- [Tasks to complete]
1/ In the RTF conversion thread, which character set number does the answer give as the charset for Eastern European languages?
2/ Please list every variable declared inside the body of the ConvertToRtf method in the RTF conversion thread, leaving out the method's parameter.

- [Selected extract]
____

0

I have a method that converts strings to RTF-Strings.

For that i use the RichTextBox wich is provided by .NET the way it is described here:
How to convert a string to RTF in C#?

When I enter ő it returns {\rtf1 {'f5\f1}}. But that seems to be õ because I get that symbol, when I put it into a .rtf-file.

Why does that happen? And what can i do to solve this issue?

EDIT:

Here is the whole Method as i use it:

private static string ConvertToRtf(string text) {
        System.Windows.Forms.RichTextBox richTextBox = new System.Windows.Forms.RichTextBox();
        richTextBox.Text = text;
        int offset = richTextBox.Rtf.IndexOf(@"\f0\fs17") + 8;
        int length = richTextBox.Rtf.LastIndexOf(@"\par") - offset;
        string result = richTextBox.Rtf.Substring(offset, length).Substring(1);
        return result;
    }
Community
  • 1
  • 1
Torben L.
  • 73
  • 1
  • 10
  • Which encoding do you use? And what encoding is the RTF string in? – jgauffin Oct 31 '12 at 11:40
  • I set no encoding. And i though it would be huge advantage of RTF, that it has no different encodings? btw, i attached my code to my question. – Torben L. Oct 31 '12 at 11:47
  • RTF is not a Unicode encoding, it predates that standard and uses a crazy charset scheme. I can't repro your problem but we don't know anything about the default code page on your machine. Post the entire RTF string so we can see the code page. – Hans Passant Oct 31 '12 at 12:51
  • @HansPassant The whole RTF string of the rtfBox looks like this: {\\rtf1\\ansi\\ansicpg1252\\deff0\\deflang1031{\\fonttbl{\\f0\\fnil\\fcharset238 Microsoft Sans Serif;}{\\f1\\fnil\\fcharset0 Microsoft Sans Serif;}}\r\n\\viewkind4\\uc1\\pard\\f0\\fs17\\'f5\\f1\\par\r\n}\r\n – Torben L. Oct 31 '12 at 15:08

1 Answers1

0

The whole RTF string of the rtfBox looks like this (etc..)

That's fine and displays correctly. Your code snippet however doesn't make sense. You cannot just take a sliver of RTF and hope it displays properly. Particularly the \f0 is important, that selects the charset. In this case character set 238, the charset for Eastern European languages. Note how the RTF contains the \fonttbl command to assign f0.

So if you copy that sliver of RTF and use it elsewhere, like in some other RTB that was not initialized with the same \fonttbl commands then you'll get a character from the wrong charset. Like charset 0, which indeed displays õ instead.

Well, now you know why Unicode was invented ;)

The workaround is to only copy text from the RichTextBox.Text property. That's Unicode.

Hans Passant
  • 922,412
  • 146
  • 1,693
  • 2,536

____

- [Extracted information]
Computed values

Crystal  Space group  Theory  Reuss-averaged bulk modulus at 300 K (PBEsol) [GPa]
YbCuAs (ytterbium copper arsenide)  P6$_3$/mmc, #194  PBEsol, Reuss's bound at 300 K  69
ScSiB  I4$_1$md, #109  PBEsol, Reuss's bound at 300 K  147
Zr$_2$SnC MAX phase  -  PBEsol, Reuss's bound at 300 K  134.7
LuPdAs (lutetium palladium arsenide)  P$\bar{6}$2m, #189  PBEsol, Reuss's bound at 300 K  118.9
Zr$_2$TaCN$_2$  I4/mmm, #139  PBEsol, Reuss's bound at 300 K  275
Ga$_3$Si$_5$P$_2$  Pmma, #51  PBEsol, Reuss's bound at 300 K  81
BaTaNbO6  P-3  PBEsol, Reuss's bound at 300 K  79.4
intermetallic BaPd$_2$Cd$_4$  P4$_2$/mnm, #136  PBEsol, Reuss's bound at 300 K  67.6
TaAs (tantalum arsenide)  I4$_1$md, #109  PBEsol, Reuss's bound at 300 K  185
intermetallic Y$_2$AgAu$_2$  I4/mmm, #139  PBEsol, Reuss's bound at 300 K  84.3
intermetallic LiHo$_2$Al  Fm$\bar{3}$m, #225  PBEsol, Reuss's bound at 300 K  52
intermetallic Y$_4$PdIn$_{12}$  Im$\bar{3}$m, #229  PBEsol, Reuss's bound at 300 K  65
Lu3YSn2C2  P3m1  PBEsol, Reuss's bound at 300 K  85.7
PrPdP (praseodymium palladium phosphide)  P6$_3$/mmc, #194  PBEsol, Reuss's bound at 300 K  111
ErYbMg2  P4/mmm  PBEsol, Reuss's bound at 300 K  34.9
intermetallic Dy$_2$Tl$_5$In  I4/mmm, #139  PBEsol, Reuss's bound at 300 K  53.9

____

- [Task responses]
1/ 238

2/ richTextBox, offset, length, result